He talked to a corepiscopa (a country bishop) who was in charge of one such historical text repository and was informed that even if the repository had the equipment to control humidity and temperature, they wouldn’t be able to afford to keep the power on.

Clarke contacted King-McBain and Michael Chino, a graduate student at McMaster University in Hamilton, Canada to help him out as soon as he returned Canada, because he promised he would help. The “proof of concept” device was shown at the University of Toronto on Aug. 19, and the team demonstrated its possibilities.

They also found a place in Kottayam, Kerala, India where the solar units could be built. Clarke is now looking for a solar tech firm to finish development and help with the challenges in construction, and is asking anyone who might help be able to help him to contact him through the CCED website.
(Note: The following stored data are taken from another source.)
Calculated properties

Q: What does r²SCAN give for an O atom (bonded to 2 In, 1 Ga and 1 Zn; 3.35 Å from the defect) at an O vacancy (charge +2; the missing O was bonded to 1 In, 1 Ga and 1 Zn; nearest metals Zn at 2.0 Å, In at 2.3 Å, Ga at 2.5 Å, Zn at 3.1 Å and In at 3.3 Å) in amorphous InGaZnO4 (cooled at 270 K/ps) (remark: not checked against measurements; a learned potential made the glass; without the cell's charged background, about 0.2 eV higher per unit of positive charge; with the core hole its sign may differ)?
A: The ΔEB(O 1s, initial state) with respect to the pristine-film O average is -0.04 eV and the initial-state O 1s core-level binding energy shift relative to the same atom in the defect-free structure is 0.04 eV.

Computed values

[HSE12] HfTiAu2 in P4mm, #99, -2.25% biaxial strain in (001), no Poisson relaxation: calculated band gap = 0.0 eV
[HSE06+D3(BJ)] Sn2TiS3Se3 in P3m1, #156: calculated band gap = 1.1 eV
[TASK] Ba2SiO4 in Fddd, #70: calculated band gap = 6.2 eV
[DD-RSH-CAM] InAl2P3 in Imm2, #44, under 3 GPa: calculated band gap = 2.2 eV
[LDA] Mg3CdS4 in P-43m, #215, -2.25% uniaxial strain parallel to [001]: calculated band gap = 2.4 eV
[HISS] Ca4Co in Pm-3m, #221: calculated band gap = 0.0 eV
[r2SCAN] MoZr3Nb2N6 in P-6m2, #187, with the lattice vectors of HfZr3Nb2N6: calculated band gap = 0.0 eV
[r²SCAN+SOC] WZrTa2Ge2 in I4mm, #107: calculated band gap = 0.0 eV
[PBEsol+D3] Ba2NH in R3m, #160: calculated band gap = 1.4 eV
[HSE06] GeSi3 in C2/m, #12, with the lattice vectors of SnSi3: calculated band gap = 1.2 eV
[PBEsol+DMFT] AlZr2Ti in P4/mmm, #123: calculated band gap = 0.0 eV
[HSEsol] ZnMoN2 in P63/mmc, #194: calculated band gap = 0.9 eV
[HSE06] KHI2 in I4/mcm: calculated band gap = 4.7 eV
[HSE06] SrIr2In2 in I4/mmm, #139: calculated band gap = 0.0 eV
[HSE06] ScRhNiHg in F-43m, #216: calculated band gap = 0.0 eV
[HSE06] HfMoGe2 in Imm2: calculated band gap = 0.0 eV
[r²SCAN+D3(BJ)] Ga8TeSe7 in P3m1, +0.75% uniaxial strain along [11-20]: calculated band gap = 1.0 eV
[BLYP] NbNiCuIn in F-43m, #216: calculated band gap = 0.0 eV
[HSE06] Al4GaAs5 in Imm2, #44: calculated band gap = 2.1 eV
[HSE12] PbSi3CGe3 in R3m, #160: calculated band gap = 0.0 eV
[HSE06] CsHO in Cmc21, #36: calculated band gap = 5.4 eV
[HSE06] Cs3K3TeS2Se3 in R3, #146: calculated band gap = 1.9 eV
[HSE06] Sr2Pd2Ag in Immm, #71, strained +2.25% in shear between [010] and [100]: calculated band gap = 0.0 eV
[PBEsol] In3Al2N2P3 in R3m, #160, +2.4% axial strain along [1-100] at fixed cross-section: calculated band gap = 0.0 eV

King-McBain have said that the device requires no fuel and very little maintenance. The design is as bare-bones as it can possibly get, most components are off-the-shelf and there are no parts that could be easily broken, which means that the device is as sturdy as possible.
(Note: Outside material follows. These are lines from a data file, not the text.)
{"formula": "silicon (Si)", "case": "(Al_Si + V_Si) complex, charge -2, spin 1/2, about C2h symmetry, nucleus: Si with 3 Si at 2.35 to 2.41 Å and 1 Al at 2.70 Å, 3.62 Å from the atom with the most spin, mean of 2 alike", "xc": "HSE06 hybrid DFT", "remark": "rough, as it's sensitive to the k-mesh; the isotropic part lacks core polarization", "smallest-magnitude principal value of the ²⁹Si hyperfine tensor [MHz]": 22.0, "²⁹Si principal hyperfine coupling constant (intermediate in magnitude) [MHz]": 22.4, "²⁹Si HF tensor principal value Aii (largest in magnitude) [MHz]": 23.7}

sulvanite NbCu3Te4 by HSE06 -> calculated E_g (direct) 2.04 eV
ilmenite-type sodium niobium oxide by PBE -> mass per unit volume 4.10 g cm⁻³, energy above the lowest-energy combination of other phases -64 meV/atom, cohesive energy (E_coh) 6.01 eV atom⁻¹ [measured: NaNbO3 (Pbcm): density = 4.57 g/cm³ (theoretical (X-ray) density)]
CrH5N2 (space group Cmcm) by r2SCAN+rVV10 -> site magnetic moment (max.) 2.11 μ_B, magnetization 0.00 T, E(lowest non-FM order) − E(FM) -124 meV per magnetic atom
VLi2NaO4 (space group Pmn2_1) by PBE -> atomic volume 12.1 Å³ per atom
Ni4Ti3Ca3Si4 (space group P-3m1) by PBE -> atomic volume 19.9 Å³ per atom
sodium lutetium double tungstate (NaLuW2O8) (space group C2/c) by HSE06 -> calculated VBM–CBM gap 5.02 eV
NiS2O7 (space group C2) by r2SCAN+U -> magnetization M 0.00 μB/atom
In5SbAs4 (space group Imm2) by r2SCAN -> magnetization M 0.00 μB/atom
Cr6Cu3Na4S12 (space group P1) by r2SCAN+rVV10 -> atomic volume 16.8 Å³ per atom
HgCr2Se4 (space group Fd-3m) by PBE -> magnetization M 0.86 μB/atom [measured: net moment = 0.857 μB/atom (give or take 0.1, at 2 K, by magnetometry, on a single crystal)]
VCuO3 (space group I4/mmm) by r2SCAN+U -> magnetization M 0.00 μB/atom
AgCa2Li (space group Fm-3m) by r2SCAN -> mass per unit volume 2.98 g cm⁻³, energy above the lowest-energy combination of other phases 44 meV/atom, cohesive energy (E_coh) 2.29 eV atom⁻¹, Fermi-level density of states 0.94 per eV per atom
ReNbO4 (space group I4_1md) by r2SCAN -> max. AM spin splitting 0.74 eV, average AM spin splitting 0.220 eV, energy by which the lowest altermagnetic ordering is favored over its best non-AM competitor 20.6 meV per magnetic atom
LiEuOs4P4 (space group P4/mmm) by r2SCAN -> atomic volume 16.4 Å³ per atom
CsPTeO6 (space group P312) by r2SCAN+rVV10 -> shear modulus G 36 GPa, modulus of elasticity in tension 92 GPa
MoEuLi3N4 (space group P-43m) by r2SCAN -> site magnetic moment (max.) 6.25 μ_B, magnetization 0.57 T, spin polarization ratio at the Fermi energy (absolute value) 100 %, E(lowest non-FM order) − E(FM) 17.9 meV per magnetic atom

While the cost was kept down to about $3,000-$5,000, this might still be difficult for the facilities in the developing countries to afford, so the CCED is trying to raise funds for a few of those devices to be constructed and installed in facilities in India, where they can serve their purpose.
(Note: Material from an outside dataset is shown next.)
{"compound": "Al₂Ga₂In₂SbAs₅", "space_group": "C2", "method": "revPBE+D3(BJ)", "remark": "doubtful: it includes the strain energy of another functional's geometry", "ΔH_mix relative to InGaAlSb₃ (Imm2) and InGaAlAs₃ (Imm2) [meV per atom]": 13.73}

Crystal	System	Method	Remark	Result
alpha-quartz SiO2	H–Hf defect pair (H_i–Hf_Si), total magnetization (μB): 1 for q = 0, 0 for q = -1, metastable minimum for q = 0	DD-r2SCAN	one charge is never the lowest (negative U); one vibration describes it poorly; such barriers missed their lab check, and real ones can be far lower	classical electron-capture energy barrier from the crossing of the configuration-coordinate curves, initial charge 0 0.65 eV; electron capture barrier from Marcus theory (initial charge state 0) 0.42 eV; hole capture barrier from Marcus theory (initial charge state -1) 0.95 eV
amorphous InGaZnO4 of low density (5.53 g/cm³)	O atom (bonded to 1 Ga and 2 Zn; 3.91 Å from the defect) at interstitial H (charge +1; as a hydroxyl; nearest metals In at 2.5 Å, Zn at 2.6 Å, Zn at 2.8 Å, Ga at 2.9 Å and Zn at 3.2 Å)	r2SCAN	such values missed their lab check; a learned potential made the glass	¹⁷O C_Q 4.68 MHz; quadrupolar asymmetry parameter ηQ 0.46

The device is not yet perfect. Not all texts are made equal, and so those made of different materials will require different temperature and humidity settings for optimal conservation, and a repository will often have texts made of different materials, which means that one device may not be enough for one repository.

One way to go around this is to simply install several units with different settings in each of the facilities, but that would drive the costs up, and some repositories can’t afford even one of them for now. Another option for the engineers would be to tweak the device so that it contains different compartments, designed to separate texts which need different settings. But that would make the design more complex to execute.

"The team is working against time and cost," Clarke said. "Irreplaceable texts are in danger of being lost through environmental factors. We have the solution. Now we need the support to fix this problem," Clarke said.